The question remains: how does one endure such a nightmare?
Through Victor’s broken English, I began to see that his life in solitude reflected that of another Viktor: the author and Holocaust survivor Viktor Frankl who understood that everything can be taken from a man besides the last of human freedoms: the decision not to submit to what Frankl called “the powers which threaten to rob you of your very self.” Plainly, Victor Martinez and Viktor Frankl both refused to fold into what the system wanted them to.
All of us suffer to some degree. But it is how we accept this suffering, how we bear our proverbial crosses, that determines whether we walk the path of dignity or the path of death. There are times when Victor’s prison goes on full lockdown. Through no fault of his own, he loses his one hour of time outside his cell. “I’ve gotten used to [it],” he told me. “It doesn’t bother me. I shower out of my sink, do exercises, and draw.”
Rather than allowing these circumstances to cripple his mind, as many of us would, he doubles down on the seemingly insignificant possessions that nobody can take from him: fitness, art, books. For Victor, living a life in which he wants less makes him infinitely richer than we who have everything and desire more.
I asked Victor about faith. “I truly don’t follow no religion, but I respect them all.” He admires Buddhism for its emphasis on self-discipline and modesty—and it shows. While I am, relatively speaking, many times richer than Victor, I don’t experience a fraction of the joy that he told me he receives from an hour outside, a meal, or a letter in the mail. What are immense treasures for him are trivialities, or even inconveniences, for you and me. He recognizes, as the Stoic philosopher Seneca did 2,000 years ago, that “It is not the man who has too little that is poor, but the man who craves more.”
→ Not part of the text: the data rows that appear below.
Hf 3.33 6.422 5.965
Hf 8.578 6.477 6
Hf 3.353 10.116 5.957
Hf 8.746 10.15 5.996
Hf 8.483 2.849 6.124
Se 12.648 0.946 7.494
Se 4.615 8.26 7.469
Se 7.386 0.904 7.61
Se 12.663 4.491 7.578
Se 4.562 4.671 7.608
Se 9.854 8.313 7.616
Se 7.371 4.692 7.731
Se 9.788 4.657 7.653
Se 7.463 8.33 7.661
Se 12.742 8.253 7.679
Se 4.542 0.864 7.781
Se 9.781 0.991 7.76

Na in place of one Hf atom (Hf11NaS12Se24, atomic moments summing to 0.6 μB), loosely relaxed in HSE06:
48
Lattice="4.0303 0 9.2386 10.5045 0 -0.0275 0 11.0134 0" pbc="T T T"
Se 1.822 9.552 1.347
Se 1.827 3.251 1.36
Se 10.06 3.14 1.46
Se 1.817 6.426 1.466
Se 10.058 9.69 1.455
Se 4.762 2.76 1.649
Se 7.113 2.753 1.609
Se 4.743 6.43 1.645
Se 7.107 6.416 1.562
Se 10.036 6.421 1.617
Se 7.102 10.075 1.597
Se 4.752 10.097 1.654
Na 11.239 0.91 3.159
Hf 5.954 0.915 3.31
Hf 5.958 4.595 3.264
Hf 5.959 8.255 3.263
Hf 11.212 4.534 3.445
Hf 11.213 8.296 3.447
S 3.426 0.921 4.168
S 8.481 0.914 4.155
S 3.32 4.604 4.161
S 8.571 4.607 4.177
S 3.324 8.237 4.167
S 8.576 8.236 4.167
S 5.952 2.792 5.058
S 11.202 2.797 5.095
S 5.957 6.424 5.051
S 11.209 6.416 5.107
S 11.206 10.043 5.09
S 5.956 10.054 5.058
Hf 3.313 2.747 5.93
Hf 8.576 2.734 5.926
Hf 3.316 10.106 5.924
Hf 8.58 10.106 5.918
Hf 3.324 6.419 5.961
Hf 8.571 6.426 5.983
Se 4.548 4.58 7.52
Se 4.539 8.227 7.525
Se 4.532 0.901 7.585
Se 7.393 0.929 7.614
Se 9.78 0.892 7.556
Se 12.649 0.938 7.572
Se 7.406 4.601 7.624
Se 9.784 4.56 7.58
Se 12.675 4.613 7.627
Se 9.777 8.247 7.593
Se 7.399 8.29 7.616
Se 12.665 8.282 7.596

Na in place of one Hf atom (Hf11NaS12Se24, charge -1), relaxed in HSE06:
48
Lattice="4.0303 0 9.2386 10.5045 0 -0.0275 0 11.0134 0" pbc="T T T"
Se 1.842 3.227 1.408
Se 10.031 3.186 1.445
Se 1.851 9.615 1.407
Se 10.042 9.665 1.444
Se 1.833 6.431 1.498
Se 4.762 2.76 1.639
Se 7.125 2.762 1.61
Se 4.756 6.427 1.63
Se 7.122 6.426 1.583
Se 10.048 6.43 1.563
Se 4.755 10.093 1.64
Se 7.117 10.09 1.611
Na 11.214 0.919 3.083
Hf 5.952 0.921 3.307
Hf 5.959 4.587 3.258
Hf 5.956 8.268 3.259
Hf 11.211 4.521 3.409
Hf 11.214 8.324 3.413
S 3.432 0.919 4.182
S 8.469 0.919 4.171
S 3.334 4.602 4.165
S 8.573 4.604 4.168
S 3.335 8.246 4.168
S 8.573 8.249 4.168
S 5.959 6.427 5.037
S 5.955 2.795 5.063
S 11.205 2.787 5.081
S 11.208 6.423 5.076
S 5.953 10.061 5.062
S 11.206 10.065 5.079
Hf 3.316 2.744 5.935
Hf 8.583 2.743 5.929
Hf 3.316 10.104 5.937
Hf 8.583 10.109 5.927
Hf 3.321 6.423 5.96
Hf 8.583 6.426 5.966
Se 4.532 4.583 7.548
Se 4.535 0.904 7.593
Se 7.398 0.938 7.625
Se 9.783 0.904 7.559
Se 12.655 0.935 7.586
Se 7.398 4.612 7.594
Se 9.779 4.569 7.59
Se 12.657 4.613 7.588
Se 4.526 8.235 7.559
Se 9.773 8.248 7.601
Se 7.393 8.277 7.581
Se 12.651 8.274 7.573

Na in place of one Hf atom (Hf11NaS12Se24, charge -2, atomic moments summing to 0.7 μB), relaxed in HSE06:
48
Lattice="4.0303 0 9.2386 10.5045 0 -0.0275 0 11.0134 0" pbc="T T T"
Se 10.009 3.003 1.447
Se 1.872 9.83 1.421
Se 1.855 2.934 1.487
Se 10.025 9.932 1.518
Se 7.148 2.721 1.645
Se 4.766 2.798 1.638
Se 1.868 6.39 1.607
Se 7.137 6.387 1.61
Se 4.754 6.457 1.635
Se 10.021 6.458 1.615
Se 7.116 10.047 1.607
Se 4.732 10.13 1.68
Na 11.221 0.919 3.228
Hf 5.953 0.921 3.327
Hf 11.204 4.536 3.287
Hf 5.959 4.585 3.272
Hf 5.953 8.265 3.27
Hf 11.22 8.316 3.289
S 3.447 0.923 4.219
S 8.458 0.912 4.201
S 3.339 4.591 4.175
S 8.568 4.59 4.172
S 3.339 8.258 4.177
S 8.568 8.259 4.173
S 5.957 6.425 5.049
S 11.207 6.425 5.029
S 5.958 2.796 5.08
S 11.205 2.856 5.09
S 11.209 9.996 5.091
S 5.954 10.056 5.076
Hf 8.598 2.74 5.939
Hf 8.597 10.106 5.939
Hf 3.306 2.748 5.952
Hf 3.309 6.423 5.956
Hf 8.594 6.426 5.951
Hf 3.303 10.101 5.954
Se 4.53 0.897 7.6
Se 7.409 0.943 7.644
Se 9.795 0.895 7.571
Se 12.652 0.946 7.601
Se 4.529 4.574 7.567
Se 7.408 4.619 7.608
Se 9.785 4.568 7.583
Se 12.659 4.635 7.614
Se 4.521 8.223 7.585
Se 9.776 8.225 7.604
Se 7.398 8.282 7.59
Se 12.65 8.274 7.594

Na in place of one Hf atom (Hf11NaS12Se24, charge -3), relaxed in HSE06:
48
Lattice="4.0303 0 9.2386 10.5045 0 -0.0275 0 11.0134 0" pbc="T T T"
Se 9.978 3.043 1.392
Se 1.904 9.8 1.378
Se 1.86 2.737 1.601
Se 4.751 2.842 1.61
Se 1.875 6.306 1.637
Se 7.143 6.356 1.613
Se 4.751 6.491 1.632
Se 10.017 6.543 1.635
Se 7.144 10.003 1.587
Se 10.025 10.118 1.603
Se 7.193 2.684 1.67
Se 4.7 10.161 1.686
Hf 11.186 4.52 3.227
Hf 11.234 8.333 3.226
Hf 5.952 0.918 3.309
Na 11.215 0.919 3.296
Hf 5.955 4.573 3.261
Hf 5.957 8.278 3.26
S 3.455 0.924 4.23
S 8.448 0.909 4.22
S 3.343 4.583 4.176
S 8.562 4.587 4.164
S 3.343 8.265 4.174
S 8.567 8.262 4.171
S 5.956 6.425 5.037
S 11.206 6.427 5.001
S 5.956 2.79 5.077
S 11.197 2.875 5.103
S 11.211 9.976 5.104
S 5.954 10.06 5.077
Hf 8.602 2.748 5.937
Hf 3.303 6.423 5.942
Hf 8.599 6.425 5.935
Hf 8.601 10.1 5.94
Hf 3.303 2.75 5.952
Hf 3.3 10.103 5.954
Se 4.529 0.898 7.604
Se 7.412 0.943 7.646
Se 9.796 0.899 7.567
Se 12.654 0.946 7.607
Se 4.524 4.575 7.569
Se 7.405 4.622 7.607
Se 9.782 4.576 7.588
Se 12.657 4.642 7.603
Se 4.516 8.222 7.587
Se 9.772 8.218 7.61
Se 7.395 8.268 7.579
Se 12.648 8.272 7.591

Na in place of one Hf atom (Hf11NaS12Se24, charge +1), relaxed in HSE06:
48
Lattice="4.0303 0 9.2386 10.5045 0 -0.0275 0 11.0134 0" pbc="T T T"
Se 9.943 3.135 1.397
Se 1.87 9.411 1.365
Se 10.073 9.576 1.444
Se 1.76 3.175 1.482
Se 1.805 6.338 1.546
Se 4.711 2.851 1.605
Se 7.089 6.44 1.599
Se 10.016 6.379 1.577
Se 4.76 10.081 1.607
Se 7.079 2.753 1.701
Se 4.725 6.47 1.676
Se 7.126 10.169 1.66
Na 11.523 0.735 2.816
Hf 5.757 0.952 3.25
Hf 5.911 4.627 3.283
Hf 5.973 8.299 3.283
Hf 11.042 4.538 3.356
Hf 11.217 8.287 3.454
S 3.399 0.95 4.215
S 3.243 4.515 4.223
S 8.493 4.651 4.206
S 3.353 8.252 4.184
S 8.609 8.322 4.187
S 9.045 1.24 4.266
S 10.69 2.394 4.892
S 6.084 10.187 5.025
S 6.006 2.764 5.082
S 11.18 6.353 5.099
S 5.943 6.46 5.059
S 11.275 10.044 5.106
Hf 3.575 2.719 6.006
Hf 3.323 6.415 5.956
Hf 8.573 6.478 5.972
Hf 3.352 10.089 5.966
Hf 8.741 10.145 5.989
Hf 8.473 2.858 6.121
Se 12.662 0.953 7.475
Se 12.636 4.503 7.5
Se 4.569 8.238 7.524
Se 7.388 0.908 7.591
Se 4.52 4.655 7.64
Se 12.693 8.239 7.598
Se 7.429 8.342 7.571
Se 9.81 8.298 7.624
Se 4.538 0.859 7.744
Se 9.769 0.979 7.741
Se 7.349 4.729 7.679
Se 9.753 4.661 7.654

Na in place of one Hf atom (Hf11NaS12Se24, charge +3), loosely relaxed in HSE06:
48
Lattice="4.0303 0 9.2386 10.5045 0 -0.0275 0 11.0134 0" pbc="T T T"
Se 1.653 9.28 0.863
Se 10.011 3.056 1.426
Se 1.771 3.405 1.43
Se 1.766 6.096 1.418
Se 10.036 9.705 1.489
Se 4.74 2.871 1.589
Se 7.053 6.399 1.581
Se 7.016 10.153 1.588
Se 7.09 2.742 1.729
Se 9.986 6.287 1.711
Se 4.691 6.477 1.718
Se 4.667 10.099 1.67
Na 11.608 0.772 2.748
Hf 5.74 0.959 3.258
Hf 5.91 4.626 3.292
Hf 5.947 8.299 3.263
Hf 11.202 8.2 3.416
Hf 11.002 4.494 3.475
S 3.379 1.012 4.194
S 3.222 4.512 4.243
S 8.491 4.641 4.241
S 3.313 8.273 4.159
S 8.607 8.309 4.202
S 9.018 1.212 4.268
S 10.693 2.309 4.888
S 6.088 10.186 5.025
S 6.005 2.768 5.097
S 11.203 6.378 5.136
S 5.939 6.485 5.089
S 11.28 9.983 5.068
Hf 3.359 10.175 5.927
Hf 3.589 2.75 6.039
Hf 3.337 6.376 5.953
Hf 8.589 6.458 6.012
Hf 8.739 10.161 6
Hf 8.477 2.838 6.14
Se 12.635 1 7.448
Se 4.658 8.291 7.476
Se 7.368 0.923 7.605
Se 12.675 4.561 7.565
Se 4.568 4.67 7.62
Se 9.888 8.296 7.583
Se 9.789 4.633 7.655
Se 7.386 4.736 7.708
Se 7.539 8.377 7.722
Se 4.51 0.853 7.751
Se 9.756 0.953 7.762
Se 12.857 8.374 7.754

Na in place of one Hf atom (Hf11NaS12Se24, charge +2, atomic moments summing to 0.6 μB), relaxed in HSE06:
48
Lattice="4.0303 0 9.2386 10.5045 0 -0.0275 0 11.0134 0" pbc="T T T"
Se 1.827 9.314 1.282
Se 9.984 3.071 1.393
Se 1.752 3.25 1.424
Se 10.081 9.608 1.442
Se 1.778 6.317 1.484
Se 4.72 2.843 1.589
Se 7.06 6.427 1.558
Se 9.99 6.354 1.639
Se 4.746 10.089 1.612
Se 7.103 10.163 1.627
Se 7.074 2.746 1.694
Se 4.699 6.47 1.694
Na 11.583 0.723 2.827
Hf 5.755 0.948 3.247
Hf 5.909 4.629 3.276
Hf 5.971 8.292 3.268
Hf 11.034 4.556 3.399
Hf 11.205 8.26 3.475
S 3.403 0.964 4.205
S 9.048 1.241 4.239
S 3.214 4.513 4.228
S 8.495 4.657 4.213
S 3.336 8.249 4.177
S 8.607 8.313 4.176
S 10.698 2.383 4.866
S 6.096 10.184 5.011
S 6.009 2.763 5.074
S 11.191 6.355 5.129
S 5.945 6.459 5.056
S 11.275 10.033 5.095
Hf 3.581 2.729 6.014
Hf 3.332 6.418 5.962
Hf 8.575 6.489 5.988
Hf 3.355 10.102 5.951
Hf 8.739 10.143 5.979
Hf 8.481 2.851 6.11
Se 12.663 0.959 7.464
Se 4.598 8.249 7.474
Se 7.391 0.907 7.581
Se 12.68 4.504 7.569
Se 4.566 4.665 7.601
Se 9.782 4.653 7.624
Se 9.832 8.308 7.605
Se 12.729 8.26 7.636
Se 7.452 8.35 7.614
Se 4.542 0.859 7.739
Se 9.775 0.974 7.721
Se 7.381 4.714 7.705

Ralph Waldo Emerson once wrote that “Every man I meet is my master in some point, and in that I learn of him.” This perennial truth was validated through my exchanges with Victor. I have worked alongside millionaires, studied prominent thinkers, and received an education reserved for a privileged few—and yet, a man without a high school diploma was, in some vague sense, my teacher.
Victor Ramirez taught me that hope does not die when we are stripped of physical and mental possessions, but when we forget that life is independent of those possessions. He taught me that professed faith and religious rituals are useless without a life of faith, one in which we transcend race and creed to pursue and experience truth, beauty, and goodness. And most importantly, he taught me, as Nietzsche put succinctly, that “He who has a why to live for can bear almost any how.”
My correspondence with Victor ended abruptly for reasons unknown. In the last letter he wrote, he did not conclude with any complaints or grievances. Instead, he maintained the same stoic indifference that enabled him to endure his fate.
“Take care of yourself,” he said. “And please forgive my spelling, it’s not the best.”